AIM OF THE TASK:
According to the article on the Hypatia and Galileo learning communities at Virginia Tech, on which floor of the wing of Slusher Hall did Hypatia enroll 52 women in its third year?

DOCUMENT SEGMENT section start

BLACKSBURG, Va., Sept. 5, 2012 – In 2001, Virginia Tech's Center for the Enhancement of Engineering Diversity launched Hypatia, a residential-based learning community for freshman women in engineering. Its mission remains steadfast today: to bring first-year women engineering students together in a residential environment designed to provide encouragement and support in pursuing engineering degrees.
Essentially, the program was comprised of students helping their peers as they pursued their aspirations to become engineers.
In its third year, Hypatia enrolled 52 women on the fourth floor of the wing of Slusher Hall. Its retention numbers were impressive; of the first three classes in Hypatia, 90 percent were still pursuing an engineering degree, 17.5 percent more than among the females who had started in engineering but had not become members of Hypatia.
Last year, a record number of female students applied; 105 out of the 300 females admitted into engineering programs.
The name Hypatia was selected because she was a Greek philosopher historically recognized as the first notable woman in the field of mathematics, and the head of the Platoist school at Alexandria around 400 AD.
As the initial successes of the Hypatia learning community mounted, Bevlee Watford, the associate dean for academic affairs for the College of Engineering, proposed creating Galileo in 2004 as a male counterpart to Hypatia. Watford's goal was to enroll some 200 young men in Galileo, and like the Hypatians, they would be clustered in their math, chemistry, chemistry lab, and engineering explorations courses.
The program was called Galileo because as a 17th century intellect, he is called the father of science and the father of modern physics.
Each year, the young male engineering students enroll in the Galileo Seminar, a two-credit course that addresses skill development, exploration of engineering professions, and engineering activities. It was also based on the Hypatia Seminar, except the course for the females included the exploration of issues surrounding women's roles in a predominantly male field.
In the fall of 2005, 162 freshman male engineering students were members of Galileo. After the first five years of the Galileo program, the retention/graduation rate for participants was 85 percent. The control group was at 78 percent.
The College of Engineering's goal of having the two learning communities act as both recruiting and retention programs was realized. About six years ago, a number of the participating mentors, the second-year students, decided they wanted to have an impact on how the program evolved, said Susan Arnold-Christian, assistant director of the diversity center and in charge of the combined Hypatia/Galileo program, called Galipatia.

DOCUMENT SEGMENT section end
DATA FOR ANALYSIS section start

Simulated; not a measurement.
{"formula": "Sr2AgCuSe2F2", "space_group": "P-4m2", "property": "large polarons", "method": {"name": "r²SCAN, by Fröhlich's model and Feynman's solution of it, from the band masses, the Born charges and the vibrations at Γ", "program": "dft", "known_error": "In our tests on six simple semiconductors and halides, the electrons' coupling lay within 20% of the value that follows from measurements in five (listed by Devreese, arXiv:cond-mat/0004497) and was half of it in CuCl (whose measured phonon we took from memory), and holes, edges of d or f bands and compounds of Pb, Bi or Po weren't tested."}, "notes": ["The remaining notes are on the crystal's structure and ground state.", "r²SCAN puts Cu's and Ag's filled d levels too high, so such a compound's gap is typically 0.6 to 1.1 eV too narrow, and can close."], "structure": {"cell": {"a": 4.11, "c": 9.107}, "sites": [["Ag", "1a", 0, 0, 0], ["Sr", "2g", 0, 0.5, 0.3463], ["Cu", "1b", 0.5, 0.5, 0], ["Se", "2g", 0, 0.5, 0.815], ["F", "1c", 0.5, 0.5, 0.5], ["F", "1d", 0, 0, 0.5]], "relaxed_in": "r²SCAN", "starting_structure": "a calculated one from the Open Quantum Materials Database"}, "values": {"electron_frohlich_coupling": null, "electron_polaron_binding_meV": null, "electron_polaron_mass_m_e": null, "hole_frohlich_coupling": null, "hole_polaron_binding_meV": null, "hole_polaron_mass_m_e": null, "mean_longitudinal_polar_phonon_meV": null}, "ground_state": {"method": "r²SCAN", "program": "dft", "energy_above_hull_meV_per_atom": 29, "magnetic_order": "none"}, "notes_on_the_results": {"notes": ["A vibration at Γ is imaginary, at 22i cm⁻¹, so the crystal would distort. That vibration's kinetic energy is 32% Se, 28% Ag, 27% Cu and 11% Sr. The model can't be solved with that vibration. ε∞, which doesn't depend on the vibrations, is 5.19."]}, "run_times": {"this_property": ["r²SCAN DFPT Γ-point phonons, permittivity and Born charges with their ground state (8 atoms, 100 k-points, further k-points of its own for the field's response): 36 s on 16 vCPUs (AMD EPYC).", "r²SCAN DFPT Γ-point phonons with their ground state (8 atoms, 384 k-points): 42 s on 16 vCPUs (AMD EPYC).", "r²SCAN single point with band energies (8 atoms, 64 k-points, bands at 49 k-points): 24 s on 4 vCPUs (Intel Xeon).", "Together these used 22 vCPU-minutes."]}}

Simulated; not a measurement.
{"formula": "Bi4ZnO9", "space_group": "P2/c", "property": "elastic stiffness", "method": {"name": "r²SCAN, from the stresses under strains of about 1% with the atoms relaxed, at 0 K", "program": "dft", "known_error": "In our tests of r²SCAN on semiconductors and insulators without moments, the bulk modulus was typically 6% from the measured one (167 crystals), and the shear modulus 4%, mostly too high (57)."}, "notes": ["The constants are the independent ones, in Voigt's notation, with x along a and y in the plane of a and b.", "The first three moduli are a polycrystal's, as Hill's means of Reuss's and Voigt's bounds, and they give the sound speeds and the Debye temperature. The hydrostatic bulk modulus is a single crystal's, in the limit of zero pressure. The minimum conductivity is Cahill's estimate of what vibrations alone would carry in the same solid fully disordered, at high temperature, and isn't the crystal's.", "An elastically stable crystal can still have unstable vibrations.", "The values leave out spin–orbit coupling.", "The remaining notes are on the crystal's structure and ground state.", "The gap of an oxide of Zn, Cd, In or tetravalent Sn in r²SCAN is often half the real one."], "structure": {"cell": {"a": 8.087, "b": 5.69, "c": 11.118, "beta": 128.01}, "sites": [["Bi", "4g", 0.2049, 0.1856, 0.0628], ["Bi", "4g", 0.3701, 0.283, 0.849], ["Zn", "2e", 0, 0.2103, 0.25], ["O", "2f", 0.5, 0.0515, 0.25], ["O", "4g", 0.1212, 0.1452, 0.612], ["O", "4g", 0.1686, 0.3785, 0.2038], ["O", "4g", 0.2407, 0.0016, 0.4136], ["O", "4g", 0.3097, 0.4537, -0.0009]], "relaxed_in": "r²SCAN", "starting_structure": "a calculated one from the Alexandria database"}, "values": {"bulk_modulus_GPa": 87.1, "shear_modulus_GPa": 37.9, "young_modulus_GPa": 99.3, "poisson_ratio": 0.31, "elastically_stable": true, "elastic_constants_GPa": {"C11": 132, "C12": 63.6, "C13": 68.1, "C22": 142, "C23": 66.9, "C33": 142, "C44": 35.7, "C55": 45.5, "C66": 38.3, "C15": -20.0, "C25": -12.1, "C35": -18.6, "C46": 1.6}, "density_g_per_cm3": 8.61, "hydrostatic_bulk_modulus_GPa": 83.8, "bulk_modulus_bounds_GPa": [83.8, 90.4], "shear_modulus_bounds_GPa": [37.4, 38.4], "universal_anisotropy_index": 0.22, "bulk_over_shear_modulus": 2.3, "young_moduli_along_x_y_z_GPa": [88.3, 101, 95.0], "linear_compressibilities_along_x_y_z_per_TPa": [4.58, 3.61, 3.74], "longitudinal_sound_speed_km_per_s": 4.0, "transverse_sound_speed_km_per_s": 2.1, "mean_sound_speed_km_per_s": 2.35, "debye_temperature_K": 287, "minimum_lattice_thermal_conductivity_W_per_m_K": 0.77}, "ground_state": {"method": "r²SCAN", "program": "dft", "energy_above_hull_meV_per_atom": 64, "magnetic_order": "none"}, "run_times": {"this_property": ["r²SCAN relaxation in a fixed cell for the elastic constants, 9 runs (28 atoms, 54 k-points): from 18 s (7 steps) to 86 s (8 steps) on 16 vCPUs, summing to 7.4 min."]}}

DATA FOR ANALYSIS section end
DATA FOR ANALYSIS section start

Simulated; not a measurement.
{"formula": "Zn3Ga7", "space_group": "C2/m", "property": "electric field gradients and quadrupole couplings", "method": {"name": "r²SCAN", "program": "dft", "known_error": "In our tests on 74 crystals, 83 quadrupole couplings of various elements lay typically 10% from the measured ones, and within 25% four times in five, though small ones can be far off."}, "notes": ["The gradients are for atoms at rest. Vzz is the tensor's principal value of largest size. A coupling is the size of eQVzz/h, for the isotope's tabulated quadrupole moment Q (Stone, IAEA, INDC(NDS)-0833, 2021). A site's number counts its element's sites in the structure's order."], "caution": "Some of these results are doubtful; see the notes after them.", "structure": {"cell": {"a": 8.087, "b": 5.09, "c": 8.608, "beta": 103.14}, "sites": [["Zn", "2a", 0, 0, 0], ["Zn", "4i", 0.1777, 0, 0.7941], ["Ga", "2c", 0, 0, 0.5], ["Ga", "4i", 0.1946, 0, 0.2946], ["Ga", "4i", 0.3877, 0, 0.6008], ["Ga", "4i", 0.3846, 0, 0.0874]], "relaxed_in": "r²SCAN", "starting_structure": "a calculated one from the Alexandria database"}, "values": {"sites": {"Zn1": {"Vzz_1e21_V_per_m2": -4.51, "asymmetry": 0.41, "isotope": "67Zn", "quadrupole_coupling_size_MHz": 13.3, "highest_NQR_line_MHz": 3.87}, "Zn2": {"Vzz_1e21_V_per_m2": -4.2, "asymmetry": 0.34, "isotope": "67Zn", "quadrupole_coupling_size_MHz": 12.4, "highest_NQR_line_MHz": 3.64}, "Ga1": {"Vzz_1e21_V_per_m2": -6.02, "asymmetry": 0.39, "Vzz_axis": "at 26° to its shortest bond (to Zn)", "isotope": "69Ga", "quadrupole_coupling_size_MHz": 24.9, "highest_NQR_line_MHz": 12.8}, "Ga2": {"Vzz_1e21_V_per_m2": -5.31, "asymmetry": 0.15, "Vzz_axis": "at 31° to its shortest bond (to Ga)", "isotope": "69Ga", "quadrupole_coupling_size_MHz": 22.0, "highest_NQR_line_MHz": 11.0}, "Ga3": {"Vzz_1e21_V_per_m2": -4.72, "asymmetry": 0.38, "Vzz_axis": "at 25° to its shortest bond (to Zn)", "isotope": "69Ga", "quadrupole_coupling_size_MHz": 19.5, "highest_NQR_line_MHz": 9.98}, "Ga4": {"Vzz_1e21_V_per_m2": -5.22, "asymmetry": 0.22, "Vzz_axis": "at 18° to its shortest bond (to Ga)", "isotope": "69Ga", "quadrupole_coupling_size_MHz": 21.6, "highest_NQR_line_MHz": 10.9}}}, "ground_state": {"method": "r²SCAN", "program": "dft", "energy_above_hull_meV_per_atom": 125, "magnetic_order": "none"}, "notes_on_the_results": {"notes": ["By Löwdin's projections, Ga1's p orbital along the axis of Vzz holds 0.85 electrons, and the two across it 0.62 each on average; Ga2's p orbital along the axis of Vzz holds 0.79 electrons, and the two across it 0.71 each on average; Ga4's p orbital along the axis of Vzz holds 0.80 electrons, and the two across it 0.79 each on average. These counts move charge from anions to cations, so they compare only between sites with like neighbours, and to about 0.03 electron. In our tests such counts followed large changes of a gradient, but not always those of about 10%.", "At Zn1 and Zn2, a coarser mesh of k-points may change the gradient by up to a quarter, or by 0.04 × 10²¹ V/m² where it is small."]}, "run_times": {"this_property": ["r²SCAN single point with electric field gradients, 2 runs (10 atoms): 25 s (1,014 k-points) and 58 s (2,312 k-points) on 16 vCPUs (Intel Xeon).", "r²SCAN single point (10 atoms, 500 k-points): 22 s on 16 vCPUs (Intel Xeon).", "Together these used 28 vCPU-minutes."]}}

DATA FOR ANALYSIS section end

RESPONSE AREA:
The fourth floor.